Check the three statements against the technical page about the rqRowEval function. For each one, reply yes or no according to whether it agrees with the page, and quote the deciding words exactly.
1. Every chunk must contain exactly the specified number of rows, including the last one.
2. The form of the returned value is defined with the OUT_QRY parameter.
3. The PAR_CUR parameter is a cursor that holds argument values for the R function.

:: EXCERPTED PASSAGE ::

A.6 rqRowEval Function

The rqRowEval function executes the R function in the script specified by the EXP_NAM parameter.

You pass data to the R function with the INP_CUR parameter. You can pass arguments to the R function with the PAR_CUR parameter. The ROW_NUM parameter specifies the number of rows that should be passed to each invocation of the R function. The last chunk may have fewer rows than the number specified.

The rqRowEval function supports data-parallel execution, in which one or more R engines perform the same R function, or task, on disjoint chunks of data. Oracle Database handles the management and control of the potentially multiple R engines that run on the database server machine, automatically chunking and passing data to the R engines executing in parallel. Oracle Database ensures that R function executions for all chunks of rows complete, or the rqRowEval function returns an error.

The R function returns an R data.frame object, which appears as a SQL table in the database. You define the form of the returned value with the OUT_QRY parameter.

Syntax

rqRowEval (
     INP_CUR     REF CURSOR     IN
     PAR_CUR     REF CURSOR     IN
     OUT_QRY     VARCHAR2       IN
     ROW_NUM     NUMBER         IN
     EXP_NAM     VARCHAR2       IN)

Parameters

Table A-1 Parameters of the rqRowEval Function

Parameter Description

INP_CUR

A cursor that specifies the data to pass to the R function specified by the EXP_NAME parameter.

PAR_CUR

A cursor that contains argument values to pass to the R function.

OUT_QRY

One of the following:

  • NULL, which returns a serialized object that can contain both data and image objects.

  • A SQL SELECT statement that specifies the column names and data types of the table returned by rqEval. Any image data is discarded. You can provide a prototype row using the dual dummy table or you can base the SELECT statement on an existing table or view. The R function must return a data.frame.

:::
:: GIVEN INFORMATION ::

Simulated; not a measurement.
{"material": "amorphous Hf₈₀Zr₁₁Mg₉ oxynitride with 35% N", "nominal_atomic_percent": {"Hf": 30.47, "Mg": 3.43, "N": 21.67, "O": 40.24, "Zr": 4.19}, "how_its_cells_were_made": "The learned potential PET-MAD-S 1.6 cooled 6 melts of about 102 atoms (starting temperature 4200 to 4500 K) at 93 to 290 K/ps, with its pressure corrected to DFT's, to 45% of their starting temperature, and then to 300 K in a few ps. VASP, in r²SCAN+rVV10 without spin, then relaxed each glass's atoms and volume at 0 K. Springs kept the hot anions from pairing. So fast a quench leaves more disorder than a real glass has, and the composition may really crystallise or unmix.", "cell": "Number 1 of 6. One cell's values scatter about the glass's.", "atoms_in_the_cell": {"Hf": 31, "Mg": 4, "N": 22, "O": 41, "Zr": 4}, "structure": {"method": "A learned potential's quench, last relaxed in r²SCAN+rVV10 by our DFT code.", "cubic_cell_side_angstrom": 10.822, "positions_angstrom": {"Hf": [[6.78, 6.33, 0.63], [0.58, 10.05, 2.99], [3.86, 3.93, 7.52], [9.33, 4.16, 0.73], [5.36, 0.45, 8.75], [1.62, 3.79, 10.45], [5.31, 3.31, 10.08], [7.0, 3.93, 3.21], [9.3, 4.68, 5.91], [7.18, 10.12, 6.05], [8.25, 9.82, 2.97], [6.72, 2.87, 6.64], [3.8, 6.63, 10.36], [9.44, 1.93, 3.7], [9.15, 8.59, 10.67], [2.0, 2.11, 4.7], [0.07, 6.03, 8.33], [1.47, 7.79, 5.14], [0.84, 7.03, 0.99], [3.65, 7.93, 2.56], [7.26, 5.6, 8.45], [5.97, 9.44, 0.75], [9.13, 6.94, 3.03], [3.77, 4.08, 1.92], [3.98, 9.86, 5.3], [1.23, 8.91, 8.69], [6.35, 7.14, 5.17], [2.41, 1.06, 8.06], [3.99, 5.03, 4.73], [10.4, 10.62, 5.96], [0.86, 5.08, 3.7]], "Mg": [[3.06, 10.07, 0.42], [9.45, 7.8, 6.09], [4.3, 7.55, 7.54], [5.07, 0.75, 3.06]], "N": [[4.13, 2.09, 8.72], [8.41, 2.82, 2.07], [7.96, 3.18, 4.88], [5.82, 4.0, 8.22], [8.93, 9.59, 7.07], [6.92, 0.88, 7.39], [10.1, 6.17, 4.69], [0.14, 7.58, 9.92], [7.62, 10.1, 10.18], [1.14, 2.17, 9.28], [6.79, 0.01, 2.1], [7.94, 5.5, 2.11], [10.17, 8.33, 1.78], [9.25, 1.83, 10.08], [5.1, 7.53, 0.96], [10.65, 9.0, 4.67], [7.9, 8.14, 4.38], [9.62, 0.27, 2.02], [0.1, 4.4, 7.09], [2.57, 3.72, 3.59], [0.41, 0.88, 4.27], [10.58, 4.66, 9.9]], "O": [[3.0, 8.39, 6.28], [8.53, 0.27, 4.66], [4.74, 8.05, 4.26], [8.3, 3.76, 7.63], [1.21, 10.42, 7.12], [7.51, 4.53, 10.35], [10.65, 3.47, 4.4], [2.44, 9.25, 3.87], [4.71, 9.97, 10.1], [2.53, 8.11, 0.73], [4.88, 3.35, 5.72], [2.35, 5.46, 0.75], [4.06, 10.71, 7.25], [6.22, 1.64, 10.44], [10.57, 5.46, 1.95], [5.78, 10.63, 4.7], [9.12, 6.36, 7.6], [7.65, 8.26, 1.47], [5.11, 4.96, 0.52], [4.28, 5.79, 6.57], [3.42, 0.84, 4.36], [10.35, 10.09, 9.69], [4.31, 9.91, 1.98], [3.41, 2.91, 0.37], [5.5, 6.6, 9.11], [1.57, 7.07, 3.02], [5.32, 2.94, 2.64], [2.9, 7.77, 8.95], [0.6, 7.65, 7.1], [8.02, 7.04, 9.99], [5.95, 5.43, 4.14], [1.57, 0.04, 1.41], [0.42, 2.87, 1.03], [3.9, 5.89, 2.86], [2.07, 10.54, 9.63], [9.87, 1.39, 7.19], [7.2, 5.76, 6.37], [2.37, 2.56, 6.62], [3.0, 4.86, 9.12], [5.89, 8.58, 6.61], [2.11, 5.82, 5.15]], "Zr": [[0.36, 0.95, 0.04], [8.7, 0.19, 8.66], [7.94, 1.2, 0.8], [10.18, 3.0, 8.41]]}}, "density": {"method": "The volume that VASP's r²SCAN+rVV10 gave after the learned potential's quench.", "known_error": "It was 4% from the measured density (root mean square) in 45 oxide glasses and dense films.", "g_per_cm3": 9.12}, "thermal_conductivity": {"method": "Calculated by the harmonic theory of Allen and Feldman, in r²SCAN+rVV10 without spin, by our plane-wave PAW DFT code. That relaxed the cell's atoms again at its volume, to 0.003 eV/Å, and found its force constants by perturbation theory, at 500 eV and Γ. They were interpolated to 4×4×4 wavevectors, with the long-ranged forces of the Born charges. A mode's diffusivity sums its couplings to the others by the heat flux, and we gave that sum's delta function a Gaussian's standard deviation of 1.1 meV, which is four spacings of the lower half of the modes. The modes have Bose–Einstein statistics, and the structure is frozen at every temperature. Anharmonicity, the long free paths of sound waves, any electrons' heat and a film's interfaces are left out.", "known_error": "It usually reads low, and it failed its check on films. For about 55 bulk oxide glasses at room temperature, it gave a median 0.8 of the measured value, and 0.65 to 1.1 for eight in ten. About a quarter of those were measured as diffusivities, which we multiplied by our own heat capacities. For 19 oxide and nitride films the median was 0.8 too, but that range was 0.5 to 1.6, and it predicted the changes between one laboratory's films no better than assuming none. In–Zn and In–Ga–Zn oxides read 0.45 to 0.75, and no oxide of Hf or Zr could be checked. Other temperatures are nearly unchecked, and the cold values can be much lower still, as Si₃N₄'s was at 100 K.", "at_300_k_w_per_m_k": 0.833, "along_x_y_and_z_at_300_k_w_per_m_k": [0.852, 0.792, 0.856], "by_temperature_w_per_m_k": {"100 K": 0.406, "150 K": 0.561, "200 K": 0.682, "250 K": 0.77, "300 K": 0.833, "400 K": 0.913, "500 K": 0.957, "600 K": 0.984}}, "dielectric_response": {"method": "Perturbation theory in r²SCAN+rVV10 by our DFT code, on a shifted 2×2×2 mesh, with the ions' part from the harmonic modes at Γ. One soft mode can dominate that part in a cell.", "known_error": "These weren't themselves checked against measurements. In 356 oxide cells both constants were a median 2% above those of a method in VASP, whose static constant erred by about 25% against measured oxides. That one was 1.6 to 1.8 times too high for five of nine films with much La or Zr, and only 0.4 to 0.6 of the four highest measured constants, those of Nb₂O₅, SrTa₂O₆, LaLuO₃ and a bismuth borate.", "electronic_dielectric_constant": 5.49, "static_dielectric_constant": 25.4, "mean_born_charges_e": {"Hf": 4.92, "Mg": 2.31, "N": -3.31, "O": -2.64, "Zr": 4.87}}, "notes_on_the_results": {"remarks": ["1 of the 6 melts showed Bragg peaks at first, and ended amorphous only when cooled again, faster."]}, "run_times": ["r²SCAN+rVV10 relaxation, perturbation theory with a field and Allen–Feldman sums in our DFT code (102 atoms): 1,005 s on 16 vCPUs (Intel Xeon)."]}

:::

#### [RESPONSE]
1. No: "The last chunk may have fewer rows than the number specified."
2. Yes: "You define the form of the returned value with the OUT_QRY parameter."
3. Yes: "A cursor that contains argument values to pass to the R function."